District of Columbia Chief Financial Officer Natwar Gandhi leapt to the defense of his agency after weeks of criticism that his employees aren’t doing enough to fight corruption and waste in the city’s failing school system.
In an e-mail to The Examiner sent through his spokeswoman, Maryann Young, Gandhi said his agency lacks the legal authority to take on the fraud, waste and abuse that have plagued the city’s schools.
“We do not have complete financial oversight in schools or in other District government agencies,” Gandhi wrote. “And this is a common misunderstanding.”
But Gandhi said “five years of balanced budgets and clean opinions from independent auditors” are an answer to his critics.
Gandhi’s office was created by Congress after the District’s finances went into a tailspin in the mid-1990s.
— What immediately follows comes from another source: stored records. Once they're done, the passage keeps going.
DFT results

| crystal | symmetry | system | functional | average displacement of first-nearest-neighbor atoms away from the defect site [Å] | maximum atomic displacement in the host lattice [Å] |
|---|---|---|---|---|---|
| gallium(III) arsenide (GaAs) | P-3m1, #164 | neutral V_Ga defect, 36-atom supercell | PBE | 0.012 | 0.278 |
* Mg₃ZnCd (Imm2): DFT (PBEsol) electronic DOS in a window of about ±0.2 eV centered on the Fermi energy 0.309 states/eV per atom
* Ag₂Au (I4/mmm): HSEsol+SOC electronic DOS in a window of about ±0.2 eV centered on the Fermi energy 0.195 states/eV per atom, Fermi-surface average of vF 14.31 10⁵ m/s
* AgAuCuSbTe₄ (P222): HISS electronic DOS in a window of about ±0.2 eV centered on the Fermi energy 0.517 states/eV per atom
* BaAu₂GaGe (I4̄m2), biaxial ε∥ = -0.75%, (110) plane: mBEEF electronic DOS in a window of about ±0.2 eV centered on the Fermi energy 0.423 states/eV per atom, E_strain 0.439 meV/atom, half-trace of the in-plane stress tensor (compression negative) -0.469 GPa
* PdSe₂ (P3̄m1), using the PdTe₂ cell parameters: vdW-DF2 electronic DOS in a window of about ±0.2 eV centered on the Fermi energy 0.621 states/eV per atom, Fermi-surface average of vF 2.811 10⁵ m/s
* LaZnGa₂ (R3̄m): HSE06 hybrid DFT electronic DOS in a window of about ±0.2 eV centered on the Fermi energy 0.307 states/eV per atom, Fermi-surface average of vF 6.802 10⁵ m/s, G_Hill 44.87 GPa, modulus of elasticity (Hill average) 110.4 GPa, elastic tensor component C11 136.5 GPa, elastic tensor component C12 36.63 GPa
* In₅N₄P (R3m), -0.75% uniaxial deformation along [0001]: optB88-vdW electronic DOS in a window of about ±0.2 eV centered on the Fermi energy 0.067 states/eV per atom
* TiCo₄Al₃ (I4/mmm): DFT (PBEsol) electronic DOS in a window of about ±0.2 eV centered on the Fermi energy 0.641 states/eV per atom, near-EF spin polarization 43.42 %, G_Hill 84.20 GPa, modulus of elasticity (Hill average) 220.6 GPa, elastic tensor component C11 338.9 GPa, elastic tensor component C12 68.81 GPa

Simulation summary

AuGe (No. 70) by r2SCAN meta-GGA → computed E_gap 0.0 eV
RbNaTe (No. 129) by HSE06 hybrid DFT → computed E_gap 2.8 eV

Simulation summary

According to HSE, CsCaZnCl5 (space group P-1) has a computed band gap of 6.21 eV.
As measured, Ca3CrN3 (Cmcm) has a volume of 15.72 Å³/atom (diffraction). According to r²SCAN, calcium chromium nitride (Ca3CrN3) (space group Cmcm) has a volume of 15.4 Å³/atom.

DFT results

compound, space group, system, method, result
rhombohedral ordered In0.5Al0.5Sb, R3m, -, PBEsol, energy relative to the F-43m structure 0.19 meV/atom
MgZnSnSe4, Aem2, -, PET-OMAD-S+D3(BJ) (machine-learned potential), volume 24.8 Å³/atom
rhombohedral ordered Ga0.5Al0.5Sb, R3m, at p = 3 GPa, PBE0@PBE, theoretical smallest direct gap 1.744 eV
orthorhombic EuGeMg, Pnma, -, PBE+U, formation energy -0.56 eV/atom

Computed values

Crystal  Space group  System  Theory  Remark  Result
amorphous Si<sub>3</sub>N<sub>4</sub> with 4.3 NH<sub>2</sub> and 4.3 NH per 100 Å² of surface  -  reaction N-H* + Ru(EtCp)(dmpd) → N-Ru(dmpd)* + EtCpH (Ru(EtCp)(dmpd) = (2,4-dimethylpentadienyl)(ethylcyclopentadienyl)ruthenium), 1.16 nm² slab cell, gas phase at 10 Pa  transition-state theory on r2SCAN+rVV10  this method missed its lab check on sticking probabilities; crowded by its periodic images; its edge-sharing tetrahedra may be unusually reactive; one patch of a glass that a learned potential made; the slab has a lower form; with estimated vibrations  log10 of the net rate per site in s⁻¹, ignoring competing reactions (150 °C) -17.9; log10 of the net rate per site in s⁻¹, ignoring competing reactions (250 °C) -14.4; log10 of the net rate per site in s⁻¹, ignoring competing reactions (350 °C) -12.1; log10 of the net rate per site in s⁻¹, ignoring competing reactions (450 °C) -10.5
neutral I atom interacting with a neutral Bi atom in vacuum  -  head-on approach along the lowest potential curve found, at the stated c.m. energy  scalar-relativistic CCSD(T)  not checked against measurements  distance of closest approach (at 300 eV) 1.064 Å
a-InGaZnO<sub>4</sub> (cooled at 3 K/ps) with interstitial Cl  -  site where it sits as a chloride ion in charge state -1, Cl bonded to Zn at 2.41 Å and In at 2.58 Å, E<sub>F</sub> at the CBM, relative to ½Cl<sub>2</sub>  r2SCAN  a learned potential made the glass; not checked against measurements; one site in one model  formation energy (charge -1) -0.26 eV
cubic Mo  Im-3m  [1-10]-oriented step edge on the (110) face, non-reconstructed (5 5 -2) vicinal slab, 1 ML step height, 7.8 Å terrace width  r2SCAN+rVV10 on rescaled PBEsol geometries  this method missed its lab check  step formation energy per period 820 meV; step formation energy per length 184.2 meV/Å
monocation [VOCl<sub>2</sub>(H<sub>2</sub>O)<sub>3</sub>]⁺ in water solution  -  octahedral coordination, spin singlet  ωB97M-V/SMD//B3LYP-D4 with 12 explicit outer waters  -  total intrinsic atomic orbital charge on the outer waters 0.57 e
non-crystalline In–Ga–Zn oxide with [In]:[Ga]:[Zn] = 2:2:1  -  Ga atom (bonded to 5 O; 2.74 Å from the defect) at interstitial H (charge -1; as H on metal; nearest metals Ga at 1.6 Å, In at 1.9 Å, Ga at 2.7 Å, Zn at 3.1 Å and Ga at 3.2 Å)  r2SCAN  such values missed their lab check; a learned potential made the glass; usually not the lowest form at this charge  quadrupole coupling C_Q of ⁷¹Ga -16.9 MHz; field-gradient asymmetry η 0.59
N vacancy near the pseudomorphic Al<sub>0.25</sub>Ga<sub>0.75</sub>N/GaN(0001) interface  -  1.6 Å into the GaN from interface 1 (Ga-face (0001) GaN against Al<sub>0.25</sub>Ga<sub>0.75</sub>N), site bonded to 4 Ga  HSE06  one site in one model; a metastable level; this method missed its lab check  transition level above valence band of GaN (+3/+2) 0.50 eV; transition level below conduction band of GaN (+3/+2) 2.71 eV; transition level above valence band of Al0.25Ga0.75N (+3/+2) 0.73 eV; transition level below conduction band of Al0.25Ga0.75N (+3/+2) 2.99 eV; transition level above valence band of GaN (+2/+1) 0.41 eV; transition level below conduction band of GaN (+2/+1) 2.80 eV
the gas-phase reaction ZnCl(OSiH3) → ZnCl + OSiH3  -  -  a collision-limit estimate on ωB97M(2)//PBE0-D3(BJ)  not checked against measurements  log10 of an upper bound on the high-pressure rate constant in s⁻¹ (200 °C) -30.0; log10 of an upper bound on the high-pressure rate constant in s⁻¹ (300 °C) -21.6; log10 of an upper bound on the high-pressure rate constant in s⁻¹ (400 °C) -15.7
amorphous hydrogenated silicon nitride (SiN:H) with 20 atomic percent hydrogen (simulation cell Si<sub>44</sub>N<sub>62</sub>H<sub>26</sub>)  -  reaction Si-H + HBr → Si-Br + H2 of one molecule with one Si-H bond, one representative 1.48 Å bond, attacked Si coordinated by 2 H and 2 N, leaving H by 1 Si  rev-vdW-DF2 on r2SCAN+rVV10 geometries  barely checked against measurements; the glass is a bond-switching model; other bonds change too; probably about 0.2 eV too low, to judge by coupled cluster on molecules  transition-state energy (relative to the free gas and the empty glass) 1.80 eV; activation barrier (from the molecule's lowest state beside the bond) 0.10 eV
Li2Ga  Cmcm  r2SCAN structure, axes c < a < b  r2SCAN  -  mean Fermi velocity 9.48 ×10⁵ m/s
WN  Pm-3m  Ru on W's site  RPBE on r2SCAN geometries  not checked against measurements  solution energy (against bulk Ru and bulk W) 1.39 eV
clean (110)-oriented RuAl surface  -  C atom (bonded to 2 O and C, and to Ru of the surface) of intact adsorbed EtCOOH, surface concentration Γ = 1.00 nm⁻²  r2SCAN on r2SCAN+rVV10 geometries  -  Bader charge of C (ground state) 0.90 e; Bader charge of C (with the core hole, counting its charge) -0.01 e; adsorbate's gain of Bader electrons with the core hole (which overstates the charge transfer) 0.82
alpha-Ga<sub>2</sub>O<sub>3</sub>  R-3c  nitrogen interstitial (N<sub>i</sub>)  r2SCAN  -  Bader charge of the N atom (defect charge +5) 0.92 e; Bader charge of the N atom (defect charge +3) 0.39 e; Bader charge of the N atom (defect charge +1) -0.20 e; Bader charge of the N atom (defect charge 0) -0.63 e; Bader charge of the N atom (defect charge -1) -0.94 e
alpha-quartz SiO<sub>2</sub>  P3<sub>2</sub>21  oxygen-site sulfur (S<sub>O</sub>)  DD-RSH-CAM  the carriers may be the host's own; a charge may not be stable  highest stable charge 2 e
wurtzite ZnO  P63mc  Al on Zn's site next to a vacancy of Zn, charge +1, spin 1, about Cs symmetry, nucleus: O with 4 Zn at 1.95 to 1.98 Å, 3.03 Å from the atom with the most spin, mean of 2 alike  DD-PBE0 on HSE06 geometries  -  isotropic ¹⁷O hyperfine coupling a -1.68 MHz; axial ¹⁷O hyperfine coupling b (A∥ = a + 2b) -2.84 MHz; quadrupole coupling eQVzz/h of ¹⁷O -0.60 MHz; net spin on the atom (in its Voronoi cell) 0.030 electrons
one absorbed water molecule (undissociated or split into a hydroxyl pair) in an amorphous oxide with cation ratio In:Ga:Zn = 2:3:1  -  at a site beside a void where it rests at charge 0 as two hydroxyls, with O bonded to Zn at 2.03 Å, In at 2.17 Å, In at 2.49 Å, and O bonded to Zn at 2.00 Å, In at 2.18 Å, In at 2.29 Å, Fermi level at the conduction band minimum, against water vapour  DD-PBE0  a learned potential made the glass; not checked against measurements, and a related check on crystals missed; without dispersion; one site in one model  formation energy (charge 0) -1.16 eV
0°-aligned WS<sub>2</sub>/WS<sub>2</sub> bilayer (bottom layer AbA, top layer BcB)  -  biaxial strain ε = -2%, site order: bottom to top, uppercase = anion  r2SCAN+rVV10  not checked against measurements  interlayer spacing between the facing atomic planes 3.162 Å; electrostatic potential step (vacuum above minus below) -46.9 mV; interlayer shear mode of rigid layers 16.1 cm-1; interlayer breathing mode of rigid layers 28.6 cm-1; splitting of the top two valence bands at K 52 meV; mean electrostatic potential at the upper layer's atoms minus the lower's -45.8 mV
single Nb atom on a freestanding h-BN sheet, one layer thick, with one N atom removed  -  adsorption from the upper side, relaxed  r2SCAN+rVV10  this method missed its lab check  height above the sheet's mid-plane 1.85 Å
amorphous Ga-Zn mixed oxide with a molar Ga-to-Zn ratio of 1:5  -  H atom (neighbours Ga at 1.64 Å (which has 3 O), Zn at 1.79 Å (3 O); nearest O at 2.73 and 2.77 Å) at an O vacancy holding one H (charge +1; as H on metal; the missing O was bonded to 1 Ga and 2 Zn; nearest metals Ga at 1.9 Å, Zn at 2.0 Å, Zn at 2.6 Å, Zn at 2.8 Å and Zn at 2.9 Å)  r2SCAN  such values missed their lab check, which had only other elements; a learned potential made the glass; includes a lasting rearrangement of the glass  quadrupole coupling C_Q of ²H 0.074 MHz; field-gradient asymmetry η 0.20
amorphous Al<sub>2</sub>O<sub>3</sub> surface with an F coverage of 7.2 nm⁻²  -  reaction Al* + 3 F* + 3 HI(g) → Al vacancy + AlI3(g) + 3 HF(g) at a top Al atom (originally bonded to 2 O and 2 F), 1.11 nm² surface cell  ωB97M-V//r2SCAN+rVV10  r2SCAN+rVV10 missed its lab check on which materials etch; one patch of a glass that a learned potential made; the surface is metastable, as it has a lower form  overall reaction energy per atom removed 4.12 eV
hexagonal La<sub>2</sub>RhSi<sub>3</sub> (lanthanum rhodium silicide)  P6/mmm  structure optimized with r2SCAN  r2SCAN+SOC + Boltzmann transport with a constant mean free path  the same calculation in r2SCAN missed its lab check  apparent carrier density from the size of the mean Hall coefficient at 295 K 0.984 ×10²² cm⁻³; Hall mobility at 295 K per nm of mean free path 2.00 cm²/(V s)
cubic Ge  Fd-3m  phosphorus replacing germanium at the intrinsic stacking fault on the (111) plane, defect charge of +1  PBEsol on rescaled r2SCAN geometries (VASP)  not checked against measurements  segregation energy (on the site nearest the fault plane, negative if bound) -0.029 eV
cubic intermetallic RhAl  Pm-3m  chemical (antisite) disorder, degree of long-range order η = 0.51, 1 for perfect order, 0 for a random alloy  r2SCAN on PBEsol geometries  the lattice partly rebuilt itself on relaxing; a cell changed shape, which a film might not allow; not fully relaxed  density of states at the Fermi level 0.46 states/(eV atom); energy above the perfect crystal 0.420 eV/atom
otherwise H-saturated Si(110) surface  -  band of the umbrella of GeH3 bonded to Si (one mode per cell) at the reacting site after the step GeH4(g) → GeH3* + H* (at two bonded surface atoms (bare Si and bare Si)), cell area 1.3 nm²  PBEsol  not checked against measurements; the product may have lower forms  infrared intensity (per cell, field normal to the surface) 66 km/mol
gaseous Rh(hfac)(C2H4)  -  name: (ethylene)(hexafluoroacetylacetonato)rhodium  ωB97M-V//ωB97X-D3(BJ)  not checked against measurements  vertical ionization energy 8.10 eV; adiabatic ionization energy 7.90 eV; vertical electron affinity 1.21 eV; adiabatic electron affinity 1.82 eV; anion vertical detachment energy 2.28 eV
oxygen vacancy complexed with hydrogen in the vicinity of the interface of amorphous Al<sub>2</sub>O<sub>3</sub> with bixbyite-type In<sub>2</sub>O<sub>3</sub>(001)  -  d<sub>int</sub> = 0.1 Å (in a-Al<sub>2</sub>O<sub>3</sub>, from interface #1)  HSE06  one site in one model; the passivant doesn't stay bonded at the defect; this method missed its lab check  isotropic In-115 hyperfine coupling of the atom with the most spin (charge state +2) 3861.3 MHz
fluorinated (-111)-oriented slab of monoclinic HfO<sub>2</sub> with 18.3 × 10¹⁴ fluorine atoms per cm²  -  etch step *HfF5 + HCl(g) → *HfF5-Cl + H (on 1 F) (HCl splitting its H-Cl bond), 1.31 nm² surface cell  ωB97M-V//r2SCAN+rVV10  not checked against measurements; the surface is metastable, as it has a lower form  activation barrier (from the adsorbed state) 0.98 eV; transition-state energy (relative to the separated reactants) 0.60 eV; overall barrier (largest rise from any state to a later one) 0.98 eV
the gas-phase dissociative ionization e⁻ + Li(OH) → Li + OH⁺ + 2 e⁻  -  -  PBE0-D3(BJ)//ωB97X-D3(BJ)  not checked against measurements  thermochemical threshold energy at 0 K 17.05 eV
reaction Ni(dmap)2* → Ni(dmap)* + dmap* on Si-terminated NiSi2(111)  -  dmap: 1-dimethylamino-2-propoxide  RPBE//rev-vdW-DF2  -  activation barrier from the adsorbed reactant 0.76 eV; energy of the transition state relative to the gas-phase reactant 0.81 eV
additional ruthenium atom in the amorphous Ga<sub>2</sub>O<sub>3</sub> matrix  -  total charge +1, E<sub>F</sub> halfway between the band edges, sample mean over cells with the metal at each cell's lowest-energy site  r2SCAN  not checked against measurements; a learned potential made the glass; an electronic state is unsure  solution energy (against bulk Ru) 1.32 eV; solution energy (against a free Ru atom) -4.95 eV
CH<sub>2</sub>NH<sub>2</sub>/HfSi(210) (Si termination, lattice parameters b < c < a)  -  -  RPBE//rev-vdW-DF2  the same calculation in rev-vdW-DF2 missed its lab check  formation energy (against CH4(g), NH3(g) and H2(g)) 1.38 eV
the reaction EtCpH* → (EtCp)* + H* on Ni/Si-terminated NiSi(111)  -  EtCpH: 1-ethylcyclopentadiene  r2SCAN+rVV10//rev-vdW-DF2  not checked against measurements  reaction energy (each species adsorbed separately) -0.61 eV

Hundreds of finance office employees are dispatched throughout the city’s agencies, charged with managing billions in federal and local funds.
The two-tiered arrangement, where employees from one agency control the money while employees from another agency try to put it to use, has caused the most conflict in the city’s $1.3 billion schools.
Schools Superintendent Clifford B. Janey has clashed with Gandhi’s office over budget autonomy.
Janey is not the only one: In the last 10 years, there have been 10 different chief finance officer in the public schools. And some in the city say that Rudolph Crew — the leading candidate to become D.C. schools superintendent in 2004 — withdrew from consideration because he wanted control over the schools’ purse strings.
Some critics, such as Mary Levy, staff attorney for the Washington Lawyers’ Committee for Civil Rights, say that the sensitivities over budget autonomy have made Gandhi too accommodating to school executives.
Levy said corruption and waste have flourished in the city’s schools in part because “responsibility is opaque.”
“We have no way of knowing whether school officials are failing to provide supervision and documentation of expenditures or whether the CFO has not instituted effective systems and internal controls,” Young said. “When we ask, one side directs us to the other.”
Gandhi was criticized earlier this year when it emerged that his office approved payments to a host of questionable charter school contractors more than a month after a whistle-blower alleged that charter school executive Brenda Belton was using the contractors to line her own pockets.
Gandhi would not comment on the Belton investigation. But he said that “anyone who is accused of willfully stealing public funds needs to be held responsible under the most powerful tool available to us, the due process of law.”